The absolute absence of irony here is what strikes me . . .


The following excerpt is from The Ancient Engineers, by L. Sprague deCamp.  L. Sprague deCamp is known primarily as a writer of science-fiction and science-fantasy - a colleague and contemporary of Isaac Asimov and Robert Heinlein.  This book deals with engineering in civilizations prior to the Renaissance.  In this passage, he discusses the decline of the (western) Roman Empire without ever drawing a parallel to modern American history.

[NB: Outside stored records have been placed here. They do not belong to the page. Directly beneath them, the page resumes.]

Calculated properties

## RuZn2Si (space group P63/mmc)
HSE06 results
remark: doubtful
electronic density of states near the Fermi level (within about 0.2 eV): 0.300 states/eV per atom

## Ta2NbWC3 (space group R3m)
HSE06 results
electronic density of states near the Fermi level (within about 0.2 eV): 0.298 states/eV per atom

## Mg2LaAs2, (10-11) surface slab, slab thickness of about 10 Å, indexed in the ordered cell, As atoms nearest the surface replaced with Bi
vdW-DF results
electronic density of states near the Fermi level (within about 0.2 eV): 0.562 states/eV per atom

## MnP-type PtGe, (110) slab, film thickness 7.8 Å
WC results
electronic density of states near the Fermi level (within about 0.2 eV): 0.407 states/eV per atom

## Sc4FeCo3 (space group I4/mmm)
PBEsol+SOC results
electronic density of states near the Fermi level (within about 0.2 eV): 0.614 states/eV per atom

## La6IrCo (space group R-3), (10-10) slab, film thickness 7.8 Å
vdW-DF-C09 results
electronic density of states near the Fermi level (within about 0.2 eV): 1.264 states/eV per atom

## NbV2C2 (space group R-3m), (11-20) slab, film thickness 7.5 Å
PBEsol results
electronic density of states near the Fermi level (within about 0.2 eV): 0.603 states/eV per atom
spin polarisation in the vicinity of the Fermi level: 2.07 %
largest atomic spin magnetic moment: 0.382 μB

## Hf3Ta2S2Se8 (space group Cm), atomically thin sheet, 2 ML
r2SCAN+rVV10 results
electronic density of states near the Fermi level (within about 0.2 eV): 0.318 states/eV per atom

## Ca2Pt2Cd (space group Immm), (010) slab, film thickness 5.8 Å
BEEF-vdW results
electronic density of states near the Fermi level (within about 0.2 eV): 0.375 states/eV per atom

## Ni8P (space group I4/mmm)
HSE12s results
remark: doubtful: the run may have ended in a false, metastable or unconverged electronic or spin state
electronic density of states near the Fermi level (within about 0.2 eV): 0.249 states/eV per atom
spin polarisation in the vicinity of the Fermi level: -0.01 %
largest atomic spin magnetic moment: 0.874 μB

## PtNi3 (space group I4/mmm), (100) slab, film thickness 3.6 Å
HSE06 results
remark: doubtful: the cells may be in different spin or electronic states, so their differences needn't come from the stated change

This book was published in 1963 and even an author steeped in the use of his imagination, as L. Sprague DeCamp was, could not imagine what follies America would pursue in the 40 years that followed the book's publication.  It is this utter inability to imagine what has transpired that continues to strike me.  It is a measure of the failure - not of the author, so much as the ability of two generations of Americans to appreciate and defend their heritage (with special mention of Senator Ted Kennedy).


beginning on p. 246:



            Some take the view that there was no one cause of Rome’s downfall.  Instead, the Roman government, like every other, was confronted by a series of problems.  For a long time it succeeded in solving them well enough to carry on.  At last, however, as much by luck as anything else, a number of these problems piled up all at once at a time when the Western Empire lacked strong leadership.  The wonder is not that Rome fell but that it managed to keep going so long.
            The principle problem, of course, was the barbarians.  Before +400 their incursions had been only raids, destructive but not fatal.  However, in +406 the Vandals, Suevi, and Alans burst into Gaul and headed for Spain at a time when the emperors of East and West were too busy fighting each other to defend the frontiers.  A few years later the Franks, Burgundians, and others came in, settled, and refused to leave.  Although willing at first to acknowledge the Emperor’s rule, they proved too numerous to absorb and too strong to oust; so it was only a matter of time before they took over the rule of the lands they occupied.
            Another factor in Rome’s fall was that, while the Romans were almost standing still in science and engineering, the barbarians were advancing.  They were learning the roman arts of peace and war, the former by trading contacts and the latter by mercenary service in the armies of Rome.  The arts of peace enabled their lands to support denser populations, while the arts of war made them as formidable, man for man, as the Romans.